Google's search result on 31 Jan 09 Source : Telegraph UK
The glitch, which prevented internet users from directly clicking through to search results, was fixed within 30 minutes although users of Google’s email service Gmail have since reported finding genuine messages sent mistakenly to spam folders. The errors prompted panic among web surfers who at first feared the Google had suffered some kind of major failure that could have had serious implications.
Google’s Marissa Mayer, VP, Search Products & User Experience, explained on her blog that Google’s sudden false notification of the entire websites as containing malware was, “very simply, human error.” Evidently, Google maintains a list of Web sites that are known to contain malicious software, which it updates both automatically and manually, and Google will release a warning message when one of those sites appears in a Google search. In order to stay on top of malicious software, Google teams up with the non-profit StopBadware in order to monitor and maintain its malware list. But on Saturday, StopBadware’s site was temporarily down as millions of users attempted to access in order to figure out the Google problem.
Google’s mistake
“Unfortunately, the URL of ‘/’ was mistakenly checked in as a value to the file,” Marissa wrote, which apparently expanded the value to the entire list and caused the warning message to appear in all search results. She added, “We will carefully investigate this incident and put more robust file checks in place to prevent it from happening again.”
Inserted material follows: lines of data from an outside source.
SiO2 (amorphous, film, sol-gel film photoirradiated at 40 mW/cm2 and 100 C, not fully dense) by measurement -> refractive index 1.43
K2Ca23Si12O48 (at 589 nm, orthorhombic, greatest principal value) by measurement -> refractive index 1.703
ZnS (transparent region) by measurement -> refractive index 2.5
CsIn(SO4)2(H2O)12 (at 431 nm, alum, relative to air, 290 to 295 K) by measurement -> refractive index 1.4756
CuSO4(H2O)5 (at 589 nm, chalcanthite, triclinic, middle principal value) by measurement -> refractive index 1.5368
Si3N4 (amorphous, film, LPCVD, 4-8 at.% H) by measurement -> refractive index 2.01
NaAl11O17 (P63/mmc, at 589 nm, β-alumina, in the basal plane) by measurement -> refractive index 1.676
HIO3 (at 633 nm, α) by measurement -> refractive index 1.98
BaTiO3 (tetragonal perovskite (4mm), in the basal plane) by measurement -> refractive index 2.484
KH2PO4 (at 589 nm, tetragonal, in the basal plane, 298 K) by measurement -> refractive index 1.51
KAlSi3O8 (at 589 nm, microcline, triclinic, greatest principal value) by measurement -> refractive index 1.527
Ca2Nb2O7 (P21, middle principal value) by measurement -> refractive index 2.16
Ca5(SiO4)2SO4 (Pnma, ternesite, natural mineral, middle principal value) by measurement -> refractive index 1.637
(NH4)AlSi3O8 (at 589 nm, buddingtonite, greatest principal value) by measurement -> refractive index 1.534
CaAl2Si2O8 (at 589 nm, anorthite, single value for birefringent crystal) by measurement -> refractive index 1.58
Na2.16Ca1.84Al4.38Si7.62O24.46Cl0.54 (at 600 nm, scapolite, natural mineral, along c) by measurement -> refractive index 1.5464
SbI3 (at 671 nm, hexagonal, in the basal plane) by measurement -> refractive index 2.78
Tl3AsSe3 (at 3390 nm, light polarised perpendicular to [100]) by measurement -> refractive index 3.15
(NaSiAlO4)4(H2O) (at 589 nm, orthorhombic, greatest principal value) by measurement -> refractive index 1.548
NiSO4(H2O)7 (at 589 nm, morenosite, greatest principal value) by measurement -> refractive index 1.492
C (diamond, CVD disc, millimetre waves near 170 GHz, 298 K) by measurement -> refractive index 2.381
Ca2ZnSi2O7 (at 589 nm, hardystonite, along c) by measurement -> refractive index 1.6624
AgGaSe2 (at 1600 nm, along c) by measurement -> refractive index 2.6224
ThB2O5 (at 589 nm, middle principal value) by measurement -> refractive index 1.75
InP (film, at 500 nm, evaporated layer) by measurement -> refractive index 3.5
MgF2 (film, representative value for 1-8 um) by measurement -> refractive index 1.35
KHCO3 (at 589 nm, monoclinic, anisotropic crystal, 298 K) by measurement -> refractive index 1.482
GaP (at 600 nm, cubic -43m) by measurement -> refractive index 3.315
CsSO3F (at 589 nm, in the basal plane) by measurement -> refractive index 1.4755
GaN (P63mc, wurtzite, at the band edge) by measurement -> refractive index 2.7
SiO2 (at 589 nm, low quartz (α-quartz), in the basal plane) by measurement -> refractive index 1.5442
TiO2 (P42/mnm, at 450 nm, rutile, in the basal plane) by measurement -> refractive index 2.82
Values from experiment

Task: give the experimental result for MgO (Fm-3m, rock salt, Hill average of single-crystal elastic constants, 298 K).
Answer: transverse speed of sound 6.046 km/s

Task: give the experimental result for Co (hexagonal, polarised along [001], along [100], 293 K).
Answer: transverse speed of sound 2.93 km/s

Table 1. Band gap of some solids
Material	Eg (eV)
SbI₃(S₈)₃	2.52
Al0.2Ga0.8Sb	0.94
NiSbS	0
Nb₃Sb	0
Si₂Sb₂Te₅	0.62
La₄Sb₃	0
Ba₂InSbSe₅	1.92
BaPt₂Sb₂	0
Sb2Se1.5Te1.5	0.09
Na₂KSb	1.0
The band gap in Ba3SnSb2Se8 amounts to 0.97 eV.

What is the band gap of Ba2LaBiO6? It is 1.6 eV.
Measured properties

SbAs (R3m) | experimental | electronic permittivity 41.6
Fe2Mo3O8 (P63mc, in the basal plane, at a low temperature, by infrared reflectivity, on a single crystal) | experimental | electronic permittivity 4.7
PbTe (Fm-3m, film, rock salt) | experimental | electronic permittivity 33
InP (F-43m) | experimental | electronic permittivity 9.61
InSe (R3m, layered, in the basal plane) | experimental | electronic permittivity 7.34
Al0.15Ga0.85N (P63mc, in the basal plane) | experimental | electronic permittivity 4.98
Al0.64In0.13Ga0.23N (P63mc, in the basal plane) | experimental | electronic permittivity 4.55
CuO (C2/c, middle principal value) | experimental | electronic permittivity 6.2
NaF (Fm-3m) | experimental | electronic permittivity 1.74
Ga2O3 (C2/m, along b, by spectroscopic ellipsometry, on a single crystal) | experimental | electronic permittivity 3.63
LaTaO4 (P21/c, ceramic, monoclinic P21/c, 300 K) | experimental | electronic permittivity 4.63
SbI3 (R-3, along c) | experimental | electronic permittivity 4.4
TiO2 (I41/amd, along c) | experimental | electronic permittivity 5.41
CuO (C2/c, polycrystal) | experimental | electronic permittivity 6.45
Fe0.92O (Fm-3m, 295 K) | experimental | electronic permittivity 10.8
InCuTe2 (I-42d, along c) | experimental | electronic permittivity 8.7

Good one!! Trying to justify an error with an error? or trying to say software is not yet an engineering but a humanly activity by saying “To err is human”? or a mild disclaimer to customers.
@Bijith
An error cannot be justified anyway. I was trying to put the second point forward. Even after years of evolution, Software Engineering is still prone to even simple human errors.Even an IT giant like Google is not spared.Doesn’t it requires some loud thinking?
Even after roaring this is going on. Organization can only do is to introduce “process” to make humans work like machines. The limitation this is in handling the basic instincts of humans like tendencies of skipping processes given an opportunity. This can expected only out of human maturity and experience by which he believes the process and collective wisdom and not by enforcement.